While going out on a date may seem like a natural thing to do these days, it wasn't always the case.

In the run up to World War II, popularity for a young person meant going on lots of dates with lots of different people. As one sociologist observed in the 1930s, popularity meant dating success—especially for women. Like many things, notions of popularity were gendered. For men, popularity was connected to material things such as cars and nice clothes. For women, it

depended on building and maintaining a reputation for popularity. They had to be seen with many popular men in the right places, indignantly turn down requests for dates made at the “last minute,” which could be weeks in advance, and cultivate the impression that they were greatly in demand.

Having just the one boy coming to pick you up was fine—if that’s all you could get. But as a 1940 article in the Woman’s Home Companion noted, “The modern girl cultivates not one single suitor, but dates, lots of them…. Her aim is not a too obvious romance but general popularity.”

Dating was more about image and competition than romance. Etiquette books at the time even cautioned against dancing with one partner too long; someone (or even better, lots of someones) needed to cut in to make it seem like you weren’t a social failure.

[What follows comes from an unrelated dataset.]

Calculated properties

optB88-vdW gives the (0 0 1) surface plane of rock-salt ZrN [Fm-3m] (4.6 Å thick film) (remark: doubtful: it includes the strain energy of another functional's geometry) a surface energy σ of 1.65 J/m².

LDA gives CoCuSi2 [Pmc21] a density of states within about 0.2 eV of the Fermi energy of 0.319 states/eV per atom.

PBE gives the (10-10) surface plane of In$_{2}$GaAl$_{3}$N$_{6}$ [P31m] (9.9 Å thick film) a mean nearest-neighbour (NN) spacing of 1.918 Å, a film thickness (nucleus to nucleus) of 8.313 Å and a minimum atomic pair distance r$_{min}$ of 1.818 Å.

LDA predicts that a neutral copper-site vacancy in 2H-CuGaO$_{2}$ [P6$_{3}$/mmc] (32-atom supercell, referenced to the pure elements) (remark: doubtful: it includes the strain energy of another functional's geometry) has a formation enthalpy of 1.35 eV.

By 1950, though, things had changed. “Going steady,” or having just one partner, became the “in” thing. This focused approach to dating may have “provided a measure of security from the pressures of the postwar world,” Bailey writes. The war also saw marriage rates increase, in part because of fear that a partner might not return from battle and in part because many had delayed marriage during the Depression; an improving economy finally allowed them to marry. Marriage ages also lowered. In 1939, American women married at an average age of 23.3; by 1959, 47 percent of new brides were married before age nineteen. Dating was just practice for the inevitable marriage.